I feel like Sundance is always such a great home for these kinds of big swings …
I came up in the ’90s, and I feel that what I’m really grasping for and trying to carve out is, for me, a return to my heart-and-soul cinema. Even though they’re known as the auteurs of American cinema — Martin Scorsese, Oliver Stone, Robert Rodriguez, Kathryn Bigelow — the way we made movies together was not the coddled, elitist actor approach. We were in it together. I was sort of losing a bit of that connectivity and collaboration when I did a few TV shows, which were all very special, but it’s a different way. This is a return to form for me — with more microbudgets.
Opus is another film with an intriguing plot: A young writer, played by Ayo Edebiri, is invited to a remote compound of a legendary pop star who mysteriously disappeared 30 years ago. Who do you play?
I play one of the journalists. She’s a pop art journalist and not the most respectable kind. Gosh, it was so fun. I love my character — she’s very sassy. That’s such a silly word. She’s a blend of Wendy Williams and Megyn Kelly.

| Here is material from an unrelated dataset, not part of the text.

-2.242 1.857; O -0.826 -1.275 1.062; H -2.302 -2.689 1.315; H -1.824 -1.786 2.789; H -0.734 -3.039 2.114; C 0.044 -0.357 -3.233; O 0.018 -0.200 -1.842; H 1.039 -0.091 -3.627; H -0.710 0.299 -3.700; H -0.177 -1.402 -3.504"}}, {"species": "Nb(OMe)3⁺", "spin": "doublet", "⟨S²⟩_in_ωB97M-V": 0.75, "starts_relaxed": {"by the learned potential": 28, "by DFT": 2}, "in_ωB97X-D3(BJ)": {"parts": [{"part": "Nb", "count": 1, "Hirshfeld_charge_e": 1.05, "Hirshfeld_spin": 0.98}, {"part": "OMe", "count": 3, "distances_Å": {"Nb–O": 1.817}, "Hirshfeld_charge_e": -0.02, "Hirshfeld_spin": 0.01}], "angles_degrees": {"O–Nb–O": [120]}, "zero_point_energy_eV": 3.44, "atoms_Å": "Nb 0.000 0.000 0.000; C 1.096 2.871 1.043; O 0.633 1.602 0.579; H 1.469 2.761 2.071; H 0.255 3.579 1.019; H 1.899 3.218 0.379; C -0.791 -2.307 2.141; O -0.419 -1.296 1.202; H -1.787 -2.064 2.538; H -0.054 -2.321 2.956; H -0.815 -3.278 1.629; C -0.658 -0.448 -3.146; O -0.345 -0.256 -1.765; H 0.165 -0.046 -3.754; H -1.589 0.091 -3.370; H -0.786 -1.522 -3.338"}}, {"species": "Nb(OMe)3⁻", "spin": "doublet", "⟨S²⟩_in_ωB97M-V": 0.78, "spins_relaxed": ["doublet", "quartet"], "electronic_energies_of_other_low_spins_over_this_one_eV": {"quartet": {"ωB97M-V": 0.22, "PBE0-D3(BJ)": 0.03, "r²SCAN-D4": 0.06, "B2GP-PLYP-D3(BJ)": 0.13}}, "starts_relaxed": {"by the learned potential": 56, "by DFT": 5}, "in_ωB97X-D3(BJ)": {"parts": [{"part": "Nb", "count": 1, "Hirshfeld_charge_e": 0.16, "Hirshfeld_spin": 0.93}, {"part": "OMe", "count": 1, "distances_Å": {"Nb–O": 1.975}, "Hirshfeld_charge_e": -0.42, "Hirshfeld_spin": 0.07}, {"part": "OMe", "count": 2, "distances_Å": {"Nb–O": 1.915}, "Hirshfeld_charge_e": -0.37, "Hirshfeld_spin": 0.0}], "angles_degrees": {"O–Nb–O": [106, 107, 147]}, "zero_point_energy_eV": 3.339, "atoms_Å": "Nb 0.000 0.000 0.000; C 1.451 2.269 1.382; O 0.315 1.817 0.707; H 1.342 3.348 1.626; H 2.378 2.159 0.782; H 1.621 1.730 2.337; C -1.250 -2.081 2.158; O -0.791 -1.005 1.425; H -2.223 -2.448 1.771; H -1.397 -1.803 3.222; H -0.537 -2.929 2.129; C 1.101 -0.480 -3.019; O 0.676 -0.014 -1.792; H 1.677 0.298 -3.562; H 0.243 -0.768 -3.661; H 1.755 -1.369 -2.914"}}], "notes_on_the_results": {"doubts": ["In the reference determinant of B2GP-PLYP-D3(BJ), Nb(OMe)3⁻ is a mixture of spins (⟨S²⟩ is 1.38, against 0.75 for a pure doublet), which makes B2GP-PLYP-D3(BJ) less sure.", "In the reference determinant of B2GP-PLYP-D3(BJ), Nb(OMe)2⁻ is a mixture of spins (⟨S²⟩ is 2.31, against 2.00 for a pure triplet), which makes B2GP-PLYP-D3(BJ) less sure."]}, "run_times": ["search over shapes, conformers and spins, with the learned potential OrbMol-v2, 2 runs (11 to 16 atoms): 34 to 66 s each on 4 vCPUs (AMD EPYC).", "ωB97X-D3(BJ) relaxations of a neutral species, with its vibrations, and its single points in four functionals and with spin–orbit coupling, and its ions at that structure, its Hartree–Fock orbitals and its dipole in small fields, in PySCF, 2 runs (11 to 16 atoms): 637 to 1,002 s each on 8 vCPUs (AMD EPYC).", "search over the ions' shapes, conformers and spins, with the learned potential OrbMol-v2, 3 runs (5 to 16 atoms): 34 to 129 s each on 4 vCPUs (AMD EPYC).", "ωB97X-D3(BJ) relaxations of a cation, with its vibrations, and its single points in four functionals and with spin–orbit coupling, in PySCF, 2 runs (11 to 16 atoms): 730 to 774 s each on 8 vCPUs (AMD EPYC).", "ωB97X-D3(BJ) relaxations of an anion, with its vibrations, and its single points in four functionals and with spin–orbit coupling, in PySCF, 2 runs (11 to 16 atoms): 780 to 2,853 s each on 8 vCPUs (AMD EPYC).", "ωB97X-D3(BJ) relaxations of a neutral species, with its vibrations, and its single points in four functionals and with spin–orbit coupling, and its ions at that structure, its Hartree–Fock orbitals and its dipole in small fields, in PySCF (5 atoms): 64 s on 4 vCPUs (AMD EPYC).", "ωB97X-D3(BJ) relaxations of a cation, with its vibrations, and its single points in four functionals and with spin–orbit coupling, in PySCF (5 atoms): 71 s on 4 vCPUs (AMD EPYC).", "ωB97X-D3(BJ) relaxations of an anion, with its vibrations, and its single points in four functionals and with spin–orbit coupling, in PySCF (5 atoms): 70 s on 4 vCPUs (AMD EPYC)."]}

As somebody who has been famous for so long and has worked seamlessly across all these different genres, did the themes of the movie resonate with you in terms of the cult fame or stardom?
Mark Anthony, the writer and director who is also an editor at GQ, he wrote a brilliant script in that it’s not that nice to the artist either, who gets to orbit in that rarefied air. That’s the thing I rebelled against. I call it the pedestal culture because it permanently others you. For me, when I was very young, that had a not-positive effect on me. But this other side, the journalist side, and the whole relationship of feeding some of your personal life to sell something? I know it from going on talk shows and doing pre-interviews, trying to figure out which anecdotes from your life you’re willing to share or make funny sort of entertainment fodder. There are other things you keep more closely guarded, but it’s an interesting dynamic and dance.
What is your relationship to journalists?
I can only speak from my point of view now, and being in midlife, I just see the humanity in everybody. When we do these junkets, I see that someone’s coming to the table having gotten a babysitter or having a breakup. I see that they’re just doing a job. Even if I get asked about Brad Pitt when I was 18 — that’s when we dated — I don’t hold grudges. I know they had a list of questions that maybe their boss gave them. When I was a kid and very introverted, I didn’t understand that. I just didn’t see myself in the writing. Sometimes I would cry reading an article. The weird thing is it wasn’t mean. It was making me something other than what I was, and that would make me feel sad.
Now that you’ve had some time to simmer, any favorite memories of Sundance?
I’m just excited to see what it is today. It’s always had this sparkle with the white snow all around, and running from place to place to see movies. It’s this wonderland of discovery and new talent. I want to say that By Design is my heart and soul. It’s the first time I do dance in a film, and I got to do it with our wonderful choreographer. I can’t wait to see it. That’s the first film I’m promoting, and the second half of my trip is with my Opus team. I’m in it to win it.